WORK TO COMPLETE
Search the data below for the string "does" and copy all lines where it shows up.

*** Opening DATA FOR THE TASK ***

First-principles data

Calculations on cubic SnBaO3 with DFT (PBE) yield a modulus of rigidity (Hill average) of 90.22 GPa, a Hill-averaged Young's modulus of 222.1 GPa, a second-order elastic constant C11 of 258.5 GPa, a second-order elastic constant C12 of 77.34 GPa and a second-order elastic constant C44 of 89.99 GPa. When it is measured, the shear modulus is 99.9 GPa (ceramic, 298 K, 95% dense) and the Young's modulus is 244 GPa (powder, ultrasonic pulse-echo). With DFT (LDA), we obtain for 2H-CuYO2 a modulus of rigidity (Hill average) of 35.51 GPa, a Hill-averaged Young's modulus of 98.17 GPa, a second-order elastic constant C11 of 204.1 GPa, a second-order elastic constant C12 of 76.25 GPa and a second-order elastic constant C13 of 105.1 GPa. Calculations on ordered Hf0.5Ti0.5Ge (space group P4/mmm) with PET-OMat-S (machine-learned potential) yield a modulus of rigidity (Hill average) of 35.31 GPa, a Hill-averaged Young's modulus of 95.85 GPa, a second-order elastic constant C11 of 162.2 GPa, a second-order elastic constant C12 of 132.9 GPa, a second-order elastic constant C13 of 41.17 GPa and a second-order elastic constant C33 of 252.0 GPa. Calculations on rutile SnO2 (space group P4_2/mnm) with DFT (PBEsol) yield a modulus of rigidity (Hill average) of 88.20 GPa, a Hill-averaged Young's modulus of 229.5 GPa, a second-order elastic constant C11 of 230.4 GPa, a second-order elastic constant C12 of 163.1 GPa and a second-order elastic constant C13 of 144.2 GPa. Experimentally, SnO2 (P42/mnm) has a shear modulus of 98 GPa (polycrystal, ultrasonic), a Young's modulus of 230 GPa (typical, dense ceramic), a C11 of 261.7 GPa (cassiterite (rutile structure), 298 K), a C12 of 177 GPa (single crystal, ultrasonic pulse superposition) and a C13 of 155.5 GPa (cassiterite (rutile structure), 298 K). Calculations on GaSb (+2.4% (001) biaxial strain) with DFT (PBEsol) yield a modulus of rigidity (Hill average) of 30.13 GPa, a Hill-averaged Young's modulus of 74.19 GPa, an energy difference ΔE with respect to the unstrained lattice of 7.540 meV/atom, an average of the two in-plane principal stresses (tension taken as positive) of 1.829 GPa, a Poisson's ratio from the Hill-averaged bulk and shear moduli of 0.231 and a polycrystalline longitudinal elastic wave velocity vl of 3.982 km s⁻¹. In the lab, unstrained GaSb (F-43m) shows a shear modulus of 34.2 GPa (isotropic average of measured elastic constants) and a longitudinal speed of sound of 4.3 km/s. In the lab, unstrained GaSb (sphalerite, F-43m) shows a Young's modulus of 76 GPa. In the lab, unstrained GaSb (zincblende, F-43m) shows a Poisson's ratio of 0.31. Calculations on β-Y2Si2O7 (space group C2/m) with DFT (PBEsol) yield a modulus of rigidity (Hill average) of 59.50 GPa, a Hill-averaged Young's modulus of 157.0 GPa, a Poisson's ratio from the Hill-averaged bulk and shear moduli of 0.319, a polycrystalline longitudinal elastic wave velocity vl of 7.457 km s⁻¹ and a S-wave velocity of the polycrystalline material of 3.842 km s⁻¹. Experimentally, Y2Si2O7 (C2/m) has a shear modulus of 65 GPa, a Young's modulus of 170 GPa and a Poisson's ratio of 0.32. Calculations on MoTaN2 (space group P-6m2) with PET-OMat-S (machine-learned potential) yield a modulus of rigidity (Hill average) of 184.1 GPa, a Hill-averaged Young's modulus of 470.5 GPa, a second-order elastic constant C11 of 601.4 GPa, a second-order elastic constant C12 of 211.5 GPa, a second-order elastic constant C13 of 222.0 GPa and a second-order elastic constant C33 of 673.3 GPa. With PET-OMAD-S (machine-learned potential), we obtain for In2AlAs3 (space group I-4m2) a modulus of rigidity (Hill average) of 27.43 GPa, a Hill-averaged Young's modulus of 71.02 GPa, a second-order elastic constant C11 of 100.6 GPa, a second-order elastic constant C12 of 27.41 GPa, a second-order elastic constant C13 of 45.61 GPa and a second-order elastic constant C33 of 79.91 GPa. Calculations on RhAg3 (space group P-6m2) with PET-OMat-S (machine-learned potential) yield a modulus of rigidity (Hill average) of 39.15 GPa, a Hill-averaged Young's modulus of 105.7 GPa, a second-order elastic constant C11 of 189.9 GPa, a second-order elastic constant C12 of 103.0 GPa, a second-order elastic constant C13 of 70.20 GPa and a second-order elastic constant C33 of 188.7 GPa. Calculations on ordered Ta0.5Nb0.5N (space group P-6m2) with DFT (r2SCAN) yield a modulus of rigidity (Hill average) of 244.2 GPa, a Hill-averaged Young's modulus of 592.6 GPa, a second-order elastic constant C11 of 642.1 GPa, a second-order elastic constant C12 of 208.7 GPa, a second-order elastic constant C13 of 143.2 GPa and a second-order elastic constant C33 of 837.0 GPa. Calculations on HfSiC2 (space group P3m1) with DFT (PBEsol) yield a modulus of rigidity (Hill average) of 61.55 GPa, a Hill-averaged Young's modulus of 165.0 GPa, a second-order elastic constant C11 of 286.6 GPa, a second-order elastic constant C12 of 102.2 GPa and a second-order elastic constant C13 of 133.7 GPa. With PET-OMAD-S (machine-learned potential), we obtain for Co2IrTa (space group P4/mmm) a modulus of rigidity (Hill average) of 159.4 GPa, a Hill-averaged Young's modulus of 402.4 GPa, a second-order elastic constant C11 of 445.1 GPa, a second-order elastic constant C12 of 251.6 GPa, a second-order elastic constant C13 of 184.3 GPa and a second-order elastic constant C33 of 416.0 GPa.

Within HISS, an S vacancy in the near-interface region of amorphous Al₂O₃ on a single MoS₂ layer (1.5 Å into monolayer MoS₂ from interface 2, site bonded to 3 Mo) (remark: one site in one model; shallow levels aren't counted; a nearby site is lower; a lower state of another sort isn't counted; a broken-symmetry spin state) is found to have a stable charge q (EF at the ML MoS₂ VBM) of 1 e and a stable charge state with the Fermi level at the conduction band minimum of monolayer MoS₂ of -2 e.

Simulation summary

Q: What does r2SCAN+rVV10 shifted to the HSE06 gap give for Ba2NdInS5 (Cmc21)?
A: The a-axis refractive index at 589 nm is 2.50, the refractive index at 589 nm for light polarized along b is 2.44 and the refractive index n_c at 589 nm is 2.47.

Q: What does r2SCAN+U+rVV10 shifted to the HSE06 gap give for PuMn2CsCl8 (No. 148)?
A: The real part of the refractive index at 589 nm with the electric field perpendicular to c is 1.70 and the refractive index n_c at 589 nm is 1.71.

Q: What does r2SCAN+rVV10 shifted to the HSE06 gap give for Tl4SiSe4 (C2/c)?
A: The a-axis refractive index at 589 nm is 3.66, the refractive index at 589 nm for light polarized along b is 3.82 and the refractive index at 589 nm normal to the ab plane is 3.93.

Task: estimate the r2SCAN+U shifted to the HSE06 gap result for Zn3V4(PO4)6 (P-1).
Answer: index of refraction at 42° to the a-axis for a wavelength of 589 nm 1.78, refractive index at 30° from [001] at a wavelength of 589 nm 1.82 and refractive index at 589 nm for light polarized at 18° to b 1.83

First-principles data

At the DFT (PBEsol) level, tetragonal CsRbCd2P2 (P4mm) shows a stiffness matrix element C13 of 13.23 GPa, a stiffness matrix element C33 of 26.65 GPa, a stiffness matrix element C44 of 11.05 GPa, a VRH Poisson's ratio of 0.233, a polycrystalline longitudinal sound velocity of 2.997 km s⁻¹ and a v_t (polycrystal) of 1.769 km s⁻¹.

*** Closing DATA FOR THE TASK ***

SOLUTION BELOW
Q: What does r2SCAN+rVV10 shifted to the HSE06 gap give for Ba2NdInS5 (Cmc21)?
Q: What does r2SCAN+U+rVV10 shifted to the HSE06 gap give for PuMn2CsCl8 (No. 148)?
Q: What does r2SCAN+rVV10 shifted to the HSE06 gap give for Tl4SiSe4 (C2/c)?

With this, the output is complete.